The dearth of posts here for the last month should be taken as an indication of progress and stress here at the home base. It is difficult to save the world one simulated cloud at a time, but it will be worth it. The blog will likely continue to suffer in coming months, but I will try to put up interesting tidbits on a weekly-ish basis.

Today's tidbit is about supercomputers. What do I know about supercomputers? Not too much, but sometimes I use them. Okay, sometimes I use small little chunks of them (anywhere from 8 to 128 processors right now, maybe more in the near future). However, people who do know about high-performance computing are abuzz about the new rankings of the top 500 supercomputers [LINK]. The IBM machine at the Lawrence Livermore National Lab is destroying its competition, running at an impressive 280.6 teraflops. That is 280.6 trillion operations per second, where an operation is basically adding or multiplying some numbers. A nice desktop computer can usually crank out about one billion operations per second (1 gigaflops), which is 280,600 times less than the BlueGene/L at LLNL. The next closest speed to the BlueGene/L is at Sandia National Lab, which runs a Cray (called "red storm") that gets 101.4 teraflops.
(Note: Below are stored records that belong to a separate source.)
Computed values

- Pd<sub>5</sub>Ag<sub>3</sub> [Imm2, No. 44]: PET-MAD-S 1.6 (machine-learned potential) mixing enthalpy (reference states: Ag and Pd, both in space group P63/mmc) -35.04 meV/atom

First-principles data

[rVV10] C6H8Cl2N2Pd in P2/c, +1% biaxial strain in the (010) plane: V/N = 11.5 Å3/atom [expt.: unstrained C6H8Cl2N2Pd (P2/c): volume = 11.60 Å³/atom (296 K, diffraction)]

HSE06 gives a (10$\bar{1}$0) slab of Ga$_3$Rh$_2$Ru (space group P$\bar{3}$m1) (film 11.0 angstroms in thickness) a computed bandgap of 0.0 eV.
HISS gives a (101) slab of Ti$_6$CSb$_2$ (space group Fm$\bar{3}$m) (film 4.8 angstroms in thickness) (remark: doubtful) a computed bandgap of 0.5 eV.
WC predicts that a (100) slab of Bi$_3$Pd$_2$Sr$_2$ (space group C2/m) (film 5.3 angstroms in thickness) has a computed bandgap of 0.0 eV.
PBEsol predicts that SrCoZnP (space group P4/nmm) has a computed bandgap of 0.0 eV.
HSE06 gives CdAt$_2$ (space group Fdd2) a computed bandgap of 2.5 eV.
PBEsol gives a (110) slab of Fe$_4$MnHf$_5$ (space group P4/mmm) (film 6.6 angstroms in thickness) a computed bandgap of 0.0 eV.
r²SCAN gives a (100) slab of IrFe$_3$ (space group Pmmn) (film 6.0 angstroms in thickness) a computed bandgap of 0.0 eV.
r²SCAN gives VHfO$_4$ (space group C2/m) a computed bandgap of 0.9 eV.
HSE06 gives the (010) surface of Zr3Ti2TaN6 (space group C2/m) (14.0 Å film) a computed bandgap of 0.0 eV.
HSE06 gives Co$_2$Rh$_3$Ir$_3$Zr$_8$ (space group Cm) a computed bandgap of 0.0 eV.
HSEsol predicts that a (0001) film of Mn2Ga2Si (about 10 Å thick (on the ordered crystal's own axes), with Pb for the outermost Ga) has a computed bandgap of 0.0 eV.
HSE06 gives a (11$\bar{2}$0) slab of NbTa$_2$HfN$_4$ (space group P3m1) (film 4.5 angstroms in thickness) a computed bandgap of 0.0 eV.
vdW-DF-C09 predicts that a (100) slab of Al$_4$RuMo (space group Cmmm) (film 9.0 angstroms in thickness) has a computed bandgap of 0.0 eV.
HSE06 gives NbZrHf$_2$N$_4$ (space group R$\bar{3}$m) a computed bandgap of 0.0 eV.
HSE06 gives a (10$\bar{1}$0) slab of RhSc$_6$As$_2$ (space group P$\bar{6}$2m) (film 6.3 angstroms in thickness) a computed bandgap of 0.0 eV.
HSE06 predicts that a (100) slab of NiCo$_3$ (space group I4/mmm) (film 7.0 angstroms in thickness) has a computed bandgap of 0.0 eV.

Computed values

Calculations on AgCrSe<sub>2</sub> (space group P6<sub>3</sub>/mmc, no. 194) with r2SCAN yield an average chromium spin moment with its induced spin polarisation included of 3 μ_B.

Cs2Sn2Br4ClI [Amm2] by DFT (r2SCAN) → effective mass of electrons 0.19 m₀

That seems like nothing in comparison, but it is only the second system to break the 100 TFLOPS barrier.

For comparison, the Earth-Simulator in Japan (made from NEC parts, 5120 processors) is now ranked 14th at about 35 TFLOPS. That facility is still considered an amazing feat, and the atmospheric simulations coming from them are still astounding people in the atmospheric sciences [EXAMPLE]. NCAR's newest machine (one I definitely do not have access to) is "blueice," an IBM machine running 1696 processors at 10.5 TFLOPS.... I think this machine is getting expanded very soon, too. They also have a BlueGene to play with that is ranked 144, using 2048 processors, and IBM machines (1600, 608 processors) at numers 193 and 213.

Why does any of this matter? Well, for one thing, we are inching closer and closer to the ultimate goal. Also, we are on the brink of "peta-scale" computing, which is probably going to change the way computational science gets done. We'll be able to do simulations much faster with much finer resolutions, which will produce incredible amounts of data. It will be a challenge over the next few years to develop ways to deal with all that data. It will require different software approaches as well as new hardware. With standard desktop technology of today, the file I/O (that is, just reading the data from the hard disk) is far too slow to deal with the amount of information that we're going to be dealing with. Crunching the numbers and then visualizing the model output is going to be tremendously difficult without an incredible amount of support from computer-savvy folks who can help the scientists. The technology is coming, money is already being spent, projects are being planned, so now is the time to start thinking about how to deal with the output.